There’s a perilous misperception that central bankers have mitigated market risk. They have instead grossly inflated myriad risks – market, financial, economic, social and geopolitical. As for market risk, Trillions were enticed to global risk markets under false premises and pretense – certainly including specious central bank assurances. And there is the multi-hundreds of Trillions global derivative marketplace that operates under the presumption of liquid and continuous markets. Importantly, central bank manipulation – of market prices and perceptions – fomented the type of excesses that virtually ensures a crisis of confidence.
Individuals can hedge market risk. The broader marketplace, however, cannot effectively hedge market risk. There is simply no one with the wherewithal to shoulder the market attempting to offload risk. Yet central bankers have convinced the marketplace that so “whatever it takes” includes a promise of market liquidity. And this perception of boundless liquidity has ensured a booming derivatives “insurance” marketplace.
There’s a crisis scenario that’s not far-fetched at this point. Fear that global policymakers are losing control spurs risk aversion. The sophisticated leveraged players panic as markets turn illiquid. The Trillion-dollar trend-following and performance-chasing Crowd sees things turning south. Worse still, illiquidity hits confidence in the ability of derivative markets to operate orderly. In short order securities liquidations and derivative-related selling completely overwhelm the market.
It’s back to a momentous flaw in contemporary finance: Markets do not have the capacity to hedge market risk. Indeed, the perception that risks can easily be offloaded through derivative “insurance” has been instrumental in promoting risk-taking. Never have markets carried so much risk. And never have markets been as vulnerable to an abrupt change in perceptions with regard to central banker competence, effectiveness and capabilities.

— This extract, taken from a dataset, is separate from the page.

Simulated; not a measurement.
{"formula": "CuFe(PO4)2", "space_group": "P1", "property": "electric field gradients and quadrupole couplings", "method": {"name": "r²SCAN+U (U = 3 eV on Cu and 2.5 eV on Fe)", "program": "dft", "known_error": "In our tests on 74 crystals, none a known magnet or with a U, 83 quadrupole couplings lay typically 10% from the measured ones, but small ones can be far off, and in four salts with nearly degenerate d orbitals Fe's Mössbauer splittings were mostly 1.6 to 3 times too large."}, "notes": ["The gradients are for atoms at rest. Vzz is the tensor's principal value of largest size. A coupling is the size of eQVzz/h, for the isotope's tabulated quadrupole moment Q (Stone, IAEA, INDC(NDS)-0833, 2021). A site's number counts its element's sites in the structure's order.", "The gradients are those of the magnetic state, whose order, uneven filling of the orbitals or slight distortion can give a site a gradient or an asymmetry that the structure's symmetry forbids. Where it makes a site's atoms differ, the largest is given. An NQR line leaves out the hyperfine field of that order, which would split it.", "The remaining notes are on the crystal's structure and ground state.", "r²SCAN+U can choose the wrong magnetic order, or give one to a crystal that really has none.", "With a U, an order of the d orbitals can distort a crystal far more than it really does."], "caution": "Some of these results are doubtful; see the notes after them.", "structure": {"cell": {"a": 8.215, "b": 8.319, "c": 8.465, "alpha": 117.88, "beta": 91.78, "gamma": 118.67}, "sites": [["Cu", "1a", 0, 0, 0], ["Cu", "1a", 0.1416, 0.7201, 0.8714], ["Cu", "1a", 0.6399, 0.7144, 0.3576], ["Fe", "1a", 0.2837, 0.4259, 0.7144], ["Fe", "1a", 0.5014, 0.0076, 0.4988], ["Fe", "1a", 0.7827, 0.4262, 0.2215], ["P", "1a", 0.0819, 0.9249, 0.3249], ["P", "1a", 0.1987, 0.5014, 0.3867], ["P", "1a", 0.3861, 0.2019, 0.9041], ["P", "1a", 0.597, 0.9285, 0.1045], ["P", "1a", 0.6927, 0.5057, 0.6153], ["P", "1a", 0.8967, 0.2292, 0.8187], ["O", "1a", 0.0257, 0.5265, 0.3747], ["O", "1a", 0.0377, 0.8711, 0.1226], ["O", "1a", 0.0397, 0.4051, 0.7846], ["O", "1a", 0.1205, 0.1415, 0.4806], ["O", "1a", 0.1574, 0.2856, 0.2295], ["O", "1a", 0.2421, 0.5518, 0.5882], ["O", "1a", 0.2445, 0.0279, 0.9413], ["O", "1a", 0.2528, 0.9039, 0.3518], ["O", "1a", 0.2937, 0.3197, 0.8828], ["O", "1a", 0.3862, 0.7438, 0.9569], ["O", "1a", 0.3879, 0.681, 0.3865], ["O", "1a", 0.4367, 0.0946, 0.733], ["O", "1a", 0.5365, 0.5068, 0.7063], ["O", "1a", 0.5649, 0.3979, 0.0838], ["O", "1a", 0.6148, 0.1449, 0.1774], ["O", "1a", 0.6199, 0.902, 0.2713], ["O", "1a", 0.6689, 0.5338, 0.45], ["O", "1a", 0.678, 0.2931, 0.5475], ["O", "1a", 0.7189, 0.0335, 0.6417], ["O", "1a", 0.7423, 0.9166, 0.0015], ["O", "1a", 0.8541, 0.3388, 0.9949], ["O", "1a", 0.8923, 0.7468, 0.3284], ["O", "1a", 0.9011, 0.6931, 0.7659], ["O", "1a", 0.9861, 0.1017, 0.8292]], "relaxed_in": "r²SCAN+U (U = 3 eV on Cu and 2.5 eV on Fe)", "starting_structure": "a calculated one from the Alexandria database"}, "values": {"sites": {"Cu1": {"Vzz_1e21_V_per_m2": 2.06, "asymmetry": 0.39, "Vzz_axis": "towards a neighbouring O", "isotope": "63Cu", "quadrupole_coupling_size_MHz": 10.9, "highest_NQR_line_MHz": 5.61}, "Cu2": {"Vzz_1e21_V_per_m2": -21.4, "asymmetry": 0.27, "Vzz_axis": "at 86° to its shortest bond (to O)", "isotope": "63Cu", "quadrupole_coupling_size_MHz": 114, "highest_NQR_line_MHz": 57.7}, "Cu3": {"Vzz_1e21_V_per_m2": -22.3, "asymmetry": 0.5, "Vzz_axis": "at 87° to its shortest bond (to O)", "isotope": "63Cu", "quadrupole_coupling_size_MHz": 119, "highest_NQR_line_MHz": 61.7}, "Fe1": {"Vzz_1e21_V_per_m2": -2.76, "asymmetry": 0.69}, "Fe2": {"Vzz_1e21_V_per_m2": 3.79, "asymmetry": 0.96}, "Fe3": {"Vzz_1e21_V_per_m2": 2.11, "asymmetry": 0.8}, "P1": {"Vzz_1e21_V_per_m2": 1.74, "asymmetry": 0.73}, "P2": {"Vzz_1e21_V_per_m2": -1.92, "asymmetry": 0.65}, "P3": {"Vzz_1e21_V_per_m2": -1.81, "asymmetry": 0.98}, "P4": {"Vzz_1e21_V_per_m2": 1.02, "asymmetry": 0.76}, "P5": {"Vzz_1e21_V_per_m2": -0.98, "asymmetry": 0.64}, "P6": {"Vzz_1e21_V_per_m2": 2.65, "asymmetry": 0.79}, "O1": {"Vzz_1e21_V_per_m2": 10.1, "asymmetry": 0.62, "isotope": "17O", "quadrupole_coupling_size_MHz": 6.26, "highest_NQR_line_MHz": 1.76}, "O2": {"Vzz_1e21_V_per_m2": -9.99, "asymmetry": 0.96, "isotope": "17O", "quadrupole_coupling_size_MHz": 6.18, "highest_NQR_line_MHz": 1.65}, "O3": {"Vzz_1e21_V_per_m2": 9.45, "asymmetry": 0.93, "isotope": "17O", "quadrupole_coupling_size_MHz": 5.85, "highest_NQR_line_MHz": 1.57}, "O4": {"Vzz_1e21_V_per_m2": 9.95, "asymmetry": 0.14, "isotope": "17O", "quadrupole_coupling_size_MHz": 6.16, "highest_NQR_line_MHz": 1.84}, "O5": {"Vzz_1e21_V_per_m2": 11.4, "asymmetry": 0.35, "isotope": "17O", "quadrupole_coupling_size_MHz": 7.09, "highest_NQR_line_MHz": 2.08}, "O6": {"Vzz_1e21_V_per_m2": -8.98, "asymmetry": 0.92, "isotope": "17O", "quadrupole_coupling_size_MHz": 5.56, "highest_NQR_line_MHz": 1.49}, "O7": {"Vzz_1e21_V_per_m2": -10.5, "asymmetry": 0.82, "isotope": "17O", "quadrupole_coupling_size_MHz": 6.47, "highest_NQR_line_MHz": 1.76}, "O8": {"Vzz_1e21_V_per_m2": 10.1, "asymmetry": 0.14, "isotope": "17O", "quadrupole_coupling_size_MHz": 6.24, "highest_NQR_line_MHz": 1.86}, "O9": {"Vzz_1e21_V_per_m2": -8.95, "asymmetry": 0.4, "isotope": "17O", "quadrupole_coupling_size_MHz": 5.54, "highest_NQR_line_MHz": 1.61}, "O10": {"Vzz_1e21_V_per_m2": 9.48, "asymmetry": 0.98, "isotope": "17O", "quadrupole_coupling_size_MHz": 5.87, "highest_NQR_line_MHz": 1.56}, "O11": {"Vzz_1e21_V_per_m2": -9.88, "asymmetry": 0.96, "isotope": "17O", "quadrupole_coupling_size_MHz": 6.12, "highest_NQR_line_MHz": 1.63}, "O12": {"Vzz_1e21_V_per_m2": 10.3, "asymmetry": 0.16, "isotope": "17O", "quadrupole_coupling_size_MHz": 6.39, "highest_NQR_line_MHz": 1.91}, "O13": {"Vzz_1e21_V_per_m2": 10.2, "asymmetry": 0.09, "isotope": "17O", "quadrupole_coupling_size_MHz": 6.34, "highest_NQR_line_MHz": 1.9}, "O14": {"Vzz_1e21_V_per_m2": -8.74, "asymmetry": 1.0, "isotope": "17O", "quadrupole_coupling_size_MHz": 5.41, "highest_NQR_line_MHz": 1.43}, "O15": {"Vzz_1e21_V_per_m2": 9.7, "asymmetry": 0.5, "isotope": "17O", "quadrupole_coupling_size_MHz": 6.0, "highest_NQR_line_MHz": 1.72}, "O16": {"Vzz_1e21_V_per_m2": 9.71, "asymmetry": 0.8, "isotope": "17O", "quadrupole_coupling_size_MHz": 6.01, "highest_NQR_line_MHz": 1.64}, "O17": {"Vzz_1e21_V_per_m2": 9.66, "asymmetry": 0.78, "isotope": "17O", "quadrupole_coupling_size_MHz": 5.98, "highest_NQR_line_MHz": 1.64}, "O18": {"Vzz_1e21_V_per_m2": 9.72, "asymmetry": 0.29, "isotope": "17O", "quadrupole_coupling_size_MHz": 6.02, "highest_NQR_line_MHz": 1.78}, "O19": {"Vzz_1e21_V_per_m2": 8.47, "asymmetry": 0.96, "isotope": "17O", "quadrupole_coupling_size_MHz": 5.24, "highest_NQR_line_MHz": 1.4}, "O20": {"Vzz_1e21_V_per_m2": 11.2, "asymmetry": 0.25, "isotope": "17O", "quadrupole_coupling_size_MHz": 6.9, "highest_NQR_line_MHz": 2.05}, "O21": {"Vzz_1e21_V_per_m2": 10.5, "asymmetry": 0.06, "isotope": "17O", "quadrupole_coupling_size_MHz": 6.47, "highest_NQR_line_MHz": 1.94}, "O22": {"Vzz_1e21_V_per_m2": -10.2, "asymmetry": 0.73, "isotope": "17O", "quadrupole_coupling_size_MHz": 6.33, "highest_NQR_line_MHz": 1.75}, "O23": {"Vzz_1e21_V_per_m2": -10.6, "asymmetry": 0.72, "isotope": "17O", "quadrupole_coupling_size_MHz": 6.59, "highest_NQR_line_MHz": 1.83}, "O24": {"Vzz_1e21_V_per_m2": -11.0, "asymmetry": 0.38, "isotope": "17O", "quadrupole_coupling_size_MHz": 6.81, "highest_NQR_line_MHz": 1.99}}}, "ground_state": {"method": "r²SCAN+U", "program": "dft", "energy_above_hull_meV_per_atom": 113, "magnetic_order": "ferrimagnetic", "kind_of_order_is_decided_in_this_method": false}, "notes_on_the_results": {"notes": ["By Löwdin's projections, Cu1's d orbitals hold 8.94 electrons, and dxy + dx²−y² − (dxz + dyz)/2 − dz² is +0.01, with z along the axis of Vzz; Cu2's d orbitals hold 9.20 electrons, and dxy + dx²−y² − (dxz + dyz)/2 − dz² is −0.72, with z along the axis of Vzz; Cu3's d orbitals hold 9.20 electrons, and dxy + dx²−y² − (dxz + dyz)/2 − dz² is −0.69, with z along the axis of Vzz. These counts move charge from anions to cations, so they compare only between sites with like neighbours, and to about 0.03 electron. A positive imbalance makes Vzz more positive, but uneven p orbitals, which aren't counted, often outweigh it.", "At Fe1, Fe2, Fe3, P1, P2, P3, P4, P5, P6, O1, O2, O3, O4, O5, O6, O7, O8, O9, O10, O11, O12, O13, O14, O15, O16, O17, O18, O19, O20, O21, O22, O23 and O24, a coarser mesh of k-points may change the gradient by up to a quarter, or by 0.04 × 10²¹ V/m² where it is small.", "Where the asymmetry is near 1, Vzz's sign and axis say little.", "The remaining notes are on the crystal's structure and ground state.", "The crystal's relaxation moved far from the starting structure.", "The crystal's relaxation began in space group R3 with 36 atoms in the primitive cell, and didn't keep that symmetry.", "Another structure of this formula, one from Alexandria in space group P2_1/m, lies 22 meV per atom below the crystal.", "The magnetic order is undecided, since the lowest states are too close to rank with confidence.", "The electrons with a U may settle in several states, and this is the lowest that a search found in this cell.", "The ground state's Fermi level lies about 0.3 eV below a gap of about 0.5 eV, with 1 hole between them for every 36 atoms.", "The crystal comes out as a metal with its U, which suits insulators: a U favours moments, and an order of charges or orbitals that would open a gap can be missed."]}, "run_times": {"this_property": ["r²SCAN+U single point with electric field gradients, 2 runs (36 atoms, spin-polarised): 3.5 min (5×5×5 k-mesh) and 22 min (252 k-points) on 16 vCPUs (AMD EPYC).", "r²SCAN+U single point (36 atoms, 6×6×6 k-mesh, spin-polarised): 13 min on 16 vCPUs (AMD EPYC).", "Together these used 10 vCPU-hours."]}}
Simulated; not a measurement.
{"material": "amorphous SiO₂/largely crystalline HfO₂ with an oxide layer of 50% Ba and 50% Rb", "family": "dipole layers between amorphous silica and largely crystalline hafnia", "design": {"dopant": "Ba", "codopant": "Rb", "share": 50}, "added_cations_1e14_per_cm2": {"Ba": 3.63, "Rb": 3.63}, "method": "Learned potentials made this structure. NEP89 quenched the two films, and PET-MAD relaxed them, and then, with every mass set to 25 u, melted the middle of the stack at 5000 K, held it at 3200 K for 4.5 ps, cooled it to 1400 K in 9 ps and then to 100 K, and relaxed it. r²SCAN at 500 eV (PAW, Γ point, dipole correction) then relaxed it for up to 12 steps, towards 0.12 eV/Å. Atoms tagged 0 stayed where the potentials put them, and those tagged 2 moved as one body. The undoped stacks' and crystalline oxides' values were calculated beforehand in the DFT code, with the same PAW files. A threshold shift is the vacuum step of a blank, which is the same stack with a layer of HfO₂, less this stack's.", "check_against_measurements": "This method missed its check: for six elements, differences between mean shifts were 0.32 V off, where 0.25 was allowed and predicting no change gives 0.44. That supports a large change's direction, and not its size. The other quantities are unchecked. No measured shift was compared for Ba. No measured shift was compared for Rb.", "limits": "There is no silicon channel, gate metal or fixed charge, and the layer was put at the interface by hand. The potentials have no explicit long-range electrostatics. PET-MAD's energies favour large dipoles more than r²SCAN's do, so it probably exaggerates differences between layers. The slab's free faces can set its gap. The melt's height is fixed by an assumed volume for each oxide, which the added thickness mostly repeats.", "note": "This is one small glass. Its step scatters from glass to glass by 0.6 to 1.2 V, depending on the layer, so only the mean of many is a prediction. A state's shares are as the DFT code divides it among the atoms, and another division would give other shares.", "zero_of_the_shifts": "The blank only adds HfO₂ to HfO₂, which should shift nothing, yet its vacuum step lies 0.26 ± 0.05 V from that of the stack with no layer, for an unknown cause. So the zero of these shifts is unsure by about that much, and those from the blank were mostly more negative than the measured ones.", "threshold_shift_of_all_cells_V": {"mean": -1.64, "standard_error": 0.106, "cells": 126, "mean_from_the_stack_with_no_layer": -1.378}, "r2SCAN": {"vacuum_step_hafnia_less_silica_eV": 0.594, "slab_gap_eV": 3.27, "highest_filled_state_shares": {"O": 0.93, "Si": 0.0, "Hf": 0.04, "Ba": 0.02, "Rb": 0.0}, "lowest_empty_state_shares": {"O": 0.61, "Si": 0.18, "Hf": 0.0, "Ba": 0.06, "Rb": 0.14}, "threshold_shift_V": -2.296, "largest_force_left_eV_per_angstrom": 0.053, "dopants": {"Ba": {"effective_coordination_number": 4.62, "oxygen_bond_angstrom": 2.632, "share_of_its_oxygens_on_Si": 0.5, "share_of_its_oxygens_on_Hf": 0.62}, "Rb": {"effective_coordination_number": 4.3, "oxygen_bond_angstrom": 2.923, "share_of_its_oxygens_on_Si": 0.88, "share_of_its_oxygens_on_Hf": 0.24}}, "Si_O_Si_bridges": 44, "oxygens_on_one_Si": 8, "O_O_bonds": 0}, "structure_from_the_learned_potentials": {"cell_angstrom": [10.5, 10.5, 30.0], "elements": "O O O O O Si Si Si Si O Si Si O O O O O O O O Si Si O O Si Si O O O O Si O O Si Si O O Si O O Si Si Si Si O Si O O O O O O Si Si O O O Si O O O O O Si O O O O O Si O O Hf O Hf Hf Hf Hf O O O O O O O O O O O Hf O O O O O O O O O O O O O O Hf Hf Hf O O O O O Hf Hf Hf O O O O O Hf Hf Hf Hf Hf Hf O Hf O Hf Hf O O O O O Hf Hf O O Hf O O O Ba Ba Ba Rb Rb O O Ba O Rb O O Rb O", "tags": "01101001111001001110010101100011110000111111101110000111000000000011100122111121112121122122212112121221121221212121121212212222112211112122211211111111111111", "positions_angstrom": [[1.5, 6.109, 8.83], [10.435, 3.333, 17.116], [1.524, 9.702, 11.868], [9.453, 1.032, 5.504], [9.223, 6.437, 12.764], [4.208, 8.184, 6.509], [9.647, 2.476, 6.298], [0.802, 10.121, 13.275], [2.026, 9.823, 10.36], [3.569, 9.271, 10.436], [7.379, 4.663, 9.812], [3.072, 6.487, 8.697], [7.533, 4.379, 8.2], [6.038, 2.803, 12.38], [8.498, 3.562, 5.885], [2.8, 2.696, 7.823], [2.091, 0.957, 10.043], [1.936, 3.58, 14.167], [8.339, 8.634, 11.321], [9.347, 2.106, 7.862], [7.524, 4.675, 6.613], [4.992, 1.567, 16.108], [7.769, 8.031, 7.942], [5.851, 4.956, 10.116], [6.704, 9.218, 7.972], [0.49, 7.377, 9.065], [1.091, 8.998, 14.33], [3.265, 4.152, 5.738], [8.193, 6.123, 6.229], [9.105, 8.671, 5.702], [4.627, 2.24, 11.803], [5.079, 0.716, 11.309], [9.332, 0.301, 9.994], [7.591, 2.45, 12.035], [9.963, 10.041, 6.015], [0.976, 9.902, 5.496], [5.645, 8.907, 6.787], [2.952, 1.328, 8.687], [7.625, 0.804, 11.783], [3.986, 3.412, 10.855], [8.93, 7.051, 11.334], [2.527, 2.098, 14.137], [8.789, 10.217, 11.429], [4.507, 5.049, 11.015], [10.35, 7.101, 10.516], [2.338, 2.895, 6.266], [3.539, 1.846, 12.894], [3.581, 6.217, 10.237], [8.14, 6.0, 10.341], [3.351, 7.867, 7.862], [0.69, 3.065, 6.134], [9.98, 10.101, 7.637], [4.397, 5.188, 6.377], [4.845, 10.201, 10.072], [5.989, 9.242, 9.47], [4.56, 5.481, 12.52], [5.934, 4.643, 6.174], [2.359, 10.478, 6.111], [3.961, 5.355, 7.945], [3.424, 9.337, 5.689], [2.252, 0.192, 7.743], [2.692, 1.472, 5.516], [4.458, 0.77, 8.951], [8.807, 7.499, 6.835], [10.143, 7.243, 7.699], [4.354, 6.725, 5.762], [1.239, 8.802, 9.37], [7.942, 3.336, 10.648], [8.613, 2.865, 13.179], [9.003, 0.622, 8.419], [7.481, 0.161, 7.989], [1.237, 1.105, 13.824], [3.93, 5.003, 24.076], [5.08, 3.252, 24.5], [7.906, 8.594, 20.265], [5.294, 3.233, 18.972], [0.528, 6.779, 18.863], [0.195, 10.146, 19.01], [10.329, 3.261, 24.504], [1.002, 6.8, 16.972], [6.649, 8.511, 18.732], [1.481, 3.294, 20.867], [2.637, 3.259, 24.451], [9.056, 2.99, 19.984], [5.4, 5.003, 22.687], [1.16, 1.51, 19.0], [1.532, 6.783, 20.78], [5.399, 8.505, 22.684], [10.326, 10.26, 24.499], [5.281, 10.312, 18.945], [7.884, 10.259, 24.45], [7.926, 8.508, 22.492], [5.4, 1.506, 22.682], [4.961, 0.11, 16.886], [2.635, 10.256, 24.447], [6.682, 1.497, 18.76], [1.626, 4.943, 18.866], [2.679, 1.511, 22.492], [10.135, 10.325, 17.181], [2.677, 8.51, 22.487], [3.994, 10.273, 20.576], [5.077, 10.255, 24.497], [5.074, 6.753, 24.499], [7.161, 6.754, 20.816], [5.233, 6.772, 18.53], [1.265, 10.261, 22.974], [2.727, 1.517, 20.382], [7.928, 5.007, 22.495], [10.325, 6.758, 24.5], [4.59, 6.761, 16.717], [7.883, 6.762, 24.45], [6.637, 10.231, 20.801], [6.518, 3.255, 22.975], [7.817, 1.49, 20.393], [1.268, 3.262, 22.976], [1.484, 10.236, 20.878], [9.613, 5.365, 19.338], [7.929, 1.511, 22.494], [9.095, 10.467, 20.179], [7.887, 3.259, 24.451], [2.962, 5.013, 20.394], [3.927, 8.504, 24.073], [9.178, 8.508, 24.078], [7.918, 4.911, 20.267], [6.514, 6.755, 22.975], [9.181, 5.008, 24.079], [2.633, 6.76, 24.443], [3.933, 1.505, 24.075], [4.1, 6.775, 20.373], [0.252, 3.423, 19.003], [6.516, 10.256, 22.974], [0.149, 8.51, 22.688], [3.998, 3.268, 20.599], [6.661, 3.267, 20.813], [1.593, 8.651, 18.841], [6.66, 5.018, 18.744], [9.181, 1.51, 24.079], [2.938, 8.54, 20.385], [0.151, 1.514, 22.688], [2.678, 5.005, 22.49], [1.263, 6.759, 22.971], [9.747, 10.31, 12.746], [4.146, 8.619, 18.667], [0.149, 5.009, 22.686], [8.983, 1.71, 15.947], [2.628, 4.752, 16.506], [0.054, 4.154, 12.46], [9.409, 7.926, 15.681], [2.322, 7.074, 12.672], [6.225, 1.553, 15.086], [3.41, 1.61, 15.418], [2.712, 8.875, 16.492], [4.063, 1.53, 18.86], [6.091, 4.659, 14.668], [5.043, 2.995, 16.921], [4.159, 4.917, 18.677], [5.907, 9.817, 13.71], [9.552, 8.157, 19.217]]}, "structure_after_r2SCAN": {"cell_angstrom": [10.5, 10.5, 30.0], "elements": "O O O O O Si Si Si Si O Si Si O O O O O O O O Si Si O O Si Si O O O O Si O O Si Si O O Si O O Si Si Si Si O Si O O O O O O Si Si O O O Si O O O O O Si O O O O O Si O O Hf O Hf Hf Hf Hf O O O O O O O O O O O Hf O O O O O O O O O O O O O O Hf Hf Hf O O O O O Hf Hf Hf O O O O O Hf Hf Hf Hf Hf Hf O Hf O Hf Hf O O O O O Hf Hf O O Hf O O O Ba Ba Ba Rb Rb O O Ba O Rb O O Rb O", "tags": "01101001111001001110010101100011110000111111101110000111000000000011100122111121112121122122212112121221121221212121121212212222112211112122211211111111111111", "positions_angstrom": [[1.5, 6.109, 8.83], [9.36, 3.524, 17.204], [1.413, 9.691, 11.82], [9.453, 1.032, 5.504], [8.988, 6.53, 12.706], [4.208, 8.184, 6.509], [9.647, 2.476, 6.298], [0.595, 10.207, 13.144], [1.959, 9.808, 10.332], [3.491, 9.228, 10.368], [7.279, 4.64, 9.803], [3.072, 6.487, 8.697], [7.533, 4.379, 8.2], [5.878, 2.763, 12.342], [8.498, 3.562, 5.885], [2.8, 2.696, 7.823], [2.058, 0.941, 10.013], [1.603, 3.733, 14.082], [8.216, 8.645, 11.101], [9.347, 2.106, 7.862], [7.524, 4.675, 6.613], [4.154, 1.713, 16.338], [7.769, 8.031, 7.942], [5.729, 4.818, 10.06], [6.704, 9.218, 7.972], [0.456, 7.341, 9.084], [0.886, 9.151, 14.266], [3.265, 4.152, 5.738], [8.193, 6.123, 6.229], [9.105, 8.671, 5.702], [4.438, 2.228, 11.837], [4.811, 0.664, 11.389], [9.321, 0.352, 9.983], [7.415, 2.398, 11.997], [9.963, 10.041, 6.015], [0.976, 9.902, 5.496], [5.645, 8.907, 6.787], [2.952, 1.328, 8.687], [7.431, 0.789, 11.596], [3.824, 3.363, 10.821], [8.775, 7.081, 11.243], [2.153, 2.234, 14.046], [8.619, 10.215, 11.327], [4.41, 4.975, 10.994], [10.236, 7.011, 10.479], [2.338, 2.895, 6.266], [3.398, 1.994, 13.015], [3.556, 6.208, 10.235], [7.961, 6.025, 10.284], [3.351, 7.867, 7.862], [0.69, 3.065, 6.134], [9.98, 10.101, 7.637], [4.397, 5.188, 6.377], [4.774, 10.183, 10.091], [5.941, 9.255, 9.452], [4.47, 5.387, 12.501], [5.934, 4.643, 6.174], [2.359, 10.478, 6.111], [3.961, 5.355, 7.945], [3.424, 9.337, 5.689], [2.252, 0.192, 7.743], [2.692, 1.472, 5.516], [4.458, 0.77, 8.951], [8.807, 7.499, 6.835], [10.143, 7.243, 7.699], [4.354, 6.725, 5.762], [1.159, 8.78, 9.365], [7.862, 3.356, 10.679], [8.38, 2.723, 13.208], [9.003, 0.622, 8.419], [7.481, 0.161, 7.989], [0.945, 1.267, 13.47], [2.722, 5.206, 24.197], [3.872, 3.455, 24.621], [6.762, 8.797, 20.39], [4.126, 3.417, 19.153], [-0.628, 6.964, 18.945], [-0.936, 10.296, 19.095], [9.122, 3.465, 24.625], [-0.113, 6.974, 17.056], [5.519, 8.698, 18.876], [0.271, 3.501, 20.972], [1.43, 3.463, 24.572], [7.874, 3.216, 20.091], [4.192, 5.206, 22.808], [-0.037, 1.703, 19.119], [0.349, 6.966, 20.887], [4.191, 8.708, 22.805], [9.118, 10.464, 24.62], [4.153, 10.506, 19.17], [6.676, 10.462, 24.571], [6.718, 8.712, 22.614], [4.193, 1.709, 22.802], [4.047, 0.26, 17.085], [1.427, 10.46, 24.568], [5.491, 1.721, 18.945], [0.47, 5.134, 18.966], [1.471, 1.715, 22.613], [9.254, 10.398, 17.181], [1.469, 8.713, 22.608], [2.801, 10.482, 20.75], [3.869, 10.458, 24.618], [3.866, 6.956, 24.62], [5.973, 6.958, 20.916], [4.11, 6.96, 18.713], [0.057, 10.464, 23.095], [1.526, 1.704, 20.501], [6.72, 5.21, 22.616], [9.118, 6.961, 24.621], [3.495, 6.97, 16.88], [6.675, 6.965, 24.571], [5.476, 10.431, 20.93], [5.31, 3.459, 23.096], [6.667, 1.714, 20.53], [0.06, 3.465, 23.097], [0.269, 10.419, 20.975], [8.446, 5.564, 19.424], [6.722, 1.714, 22.614], [7.882, 10.705, 20.116], [6.679, 3.462, 24.572], [1.771, 5.209, 20.528], [2.719, 8.708, 24.194], [7.97, 8.711, 24.199], [6.754, 5.123, 20.386], [5.306, 6.958, 23.096], [7.973, 5.211, 24.2], [1.425, 6.963, 24.564], [2.725, 1.708, 24.196], [2.929, 6.953, 20.526], [-0.918, 3.634, 19.12], [5.308, 10.46, 23.095], [-1.059, 8.713, 22.809], [2.797, 3.445, 20.734], [5.471, 3.495, 20.93], [0.472, 8.81, 18.962], [5.511, 5.219, 18.859], [7.973, 1.714, 24.2], [1.767, 8.72, 20.534], [-1.057, 1.717, 22.809], [1.47, 5.208, 22.611], [0.055, 6.962, 23.092], [9.536, 10.254, 12.648], [3.033, 8.812, 18.868], [-1.059, 5.212, 22.807], [8.132, 1.803, 15.974], [1.566, 4.941, 16.66], [-0.314, 4.203, 12.466], [8.837, 8.148, 15.261], [2.304, 7.037, 12.813], [5.472, 1.73, 15.411], [2.713, 1.601, 15.418], [1.69, 9.132, 16.72], [2.873, 1.701, 18.975], [5.359, 4.626, 15.0], [3.99, 3.162, 17.069], [3.005, 5.107, 18.822], [4.711, 9.96, 14.213], [8.441, 8.362, 19.398]]}, "run_times": ["melt and quench of 2 cells with the learned potential PET-MAD, 64 runs (158 atoms): 2,030 to 7,822 s each on 4 vCPUs (AMD EPYC, Intel Xeon).", "r²SCAN relaxation, 126 runs (158 atoms): 132 to 1,208 s each on 16 vCPUs (AMD EPYC, Intel Xeon).", "HSE06 single point, 4 runs (158 atoms): 403 to 913 s each on 16 vCPUs (AMD EPYC, Intel Xeon)."]}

A Friday morning Bloomberg article was appropriately headlined “It’s been a Terrible Week for the Credit Market,” included a series of notable paragraph subtitles: “It started in high yield…”, “Glencore made it worse…”; “Then the quarter ended on a down note…”; “And attention turned to investment grade…”; “The pain intensified…”; “What happens next.” A Friday afternoon Bloomberg headline read “Credit Investors Bolt Party as Economy Fears Trump Low Rates.” According to Bloomberg, the average junk bond yield this week surged 40 bps to 8.30%, with Q3 junk bond losses the second-worst quarter going back to 2009. This week also saw investment-grade CDS jump to a more than two-year high.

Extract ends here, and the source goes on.